Running Apache Spark/.NET and getting data from Oracle DB

Running Apache Spark/.NET on Windows

MS has announced support of .NET for Apache Spark.

The main Spark/.NET documentation is here.

In the article I will highlight steps necessary to get the .NET for Apache Spark running in Windows.

Download and install all components, mentioned in the README.md, initialize the necessary environment variables and create the HelloSpark program.

Get winutils.exe as described in the step 3 of Spark 2: How to install it on Windows in 5 steps) and copy it into your Spark bin-directory.

Define environment variables SPARK_HOME and HADOOP_HOME as described in the article above.

Start your example in the HelloSpark deployment directory (use your version of microsoft-spark-XXX.jar):

spark-submit --class org.apache.spark.deploy.DotnetRunner --master local microsoft-spark-2.4.x-0.2.0.jar dotnet HelloSpark.dll

You may expect a warning WARN SparkEnv: Exception while deleting Spark temp dir .. in your output, which is most likely related to Spark issues SPARK-12216 and SPARK-8333. I didn’t find how to get rid of the warning on Windows.

Get data from Oracle DB into Spark/.NET

Get ojdbc6.jar (ojdbc8.jar works too) from Oracle Database 11.2.0.4 JDBC Driver & UCP Downloads.

You can either copy the ojdbc8.jar into $SPARK_HOME/jars or you can specify path to the jar as an argument of spark-submit (see below).

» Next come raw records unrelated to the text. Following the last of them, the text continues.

Calculated properties

Task: estimate the WC result for ZrTe [P-6m2] (+0.75% strain applied along the [11-20] axis) (remark: without LO-TO splitting).
Answer: top zone-centre optical mode 203 cm^-1

Q: What does r2SCAN give for baddeleyite-type NbNO [P21/c] (+0.5% biaxial strain in the (010) plane) (remark: without LO-TO splitting)?
A: The top zone-centre optical mode is 807 cm^-1.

| Crystal | Case | Theory | Remark | Result |
|---|---|---|---|---|
| polar o-Hf0.25Zr0.75O2 with 6.25% of the cations replaced by Ce | no applied stress, one SQS realization with cell contents Zr23Hf7Ce2O64 | r²SCAN+rVV10 | - | crystal volume per cation-sublattice site 34.19 Å3; average anion off-centering along the polar direction, relative to the fluorite sites 0.281 Å |
| vacancy on the W sublattice paired with a neighbouring H adatom in free-standing monolayer 2H-WSe2 | - | r²SCAN+rVV10 | such values missed their lab check | trap level Et − Ev (1-/2-) 1.87 eV; trap depth Ec − Et (1-/2-) -0.17 eV; vacuum-referenced (-1/-2) charge transition level -3.47 eV |
| fcc Cu(001) / Ru-terminated CsCl-type RuAl(001) junction | lower crystal first, 13:10 ratio of surface cells, max. strain 1.7%, 15° between close-packed directions of adjacent crystals | PBEsol + Landauer transport | the same calculation in r2SCAN missed its lab check on sharp joins of pure metals; an idealized interface; its magnetic state is unsure; a layer is distorted or partly rebuilt; a lower structure may exist | RA product 1.07 fΩ m²; mean reflection coefficient for electrons arriving from the bottom Cu layer 52.8 %; mean backscattering probability for electrons from the upper RuAl 58.3 %; conductance per area from the Landauer formula 0.5188 ×10¹⁵ S/m² |
| gaseous MoHBr3 | - | PW6B95-D3(BJ)//ωB97X-D3(BJ) | the singlet is spin-contaminated, so the true gap may be twice this | relative energy of the singlet (triplet taken as zero) 34.5 kJ mol⁻¹ |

Here is the C# code accessing data in Oracle:

using Microsoft.Spark.Sql;

namespace HelloSpark {
    class Program {
        static void Main(string[] args) {
            var spark = SparkSession.Builder().GetOrCreate();
            var df = spark
                .Read()
                .Format("jdbc")
                .Option("url", "jdbc:oracle:thin:@<db-ip-addr>:<port>:<SID>")
                .Option("dbtable", "<table>")
                .Option("user", "<user>")
                .Option("password", "<pwd>")
                .Option("driver", "oracle.jdbc.driver.OracleDriver")
                .Load();
            df.PrintSchema();
            df.Show();
        }
    }
}

If you have copied ojdbc8.jar into $SPARK_HOME/jars then run the test program as:

spark-submit --class org.apache.spark.deploy.DotnetRunner --master local microsoft-spark-2.4.x-0.2.0.jar dotnet HelloSpark.dll

Otherwise add --driver-class-path argument:

spark-submit --driver-class-path <path-to-ojdbc>\ojdbc8.jar --class org.apache.spark.deploy.DotnetRunner --master local microsoft-spark-2.4.x-0.2.0.jar dotnet HelloSpark.dll

In both cases you should see the table schema and data dumped to console.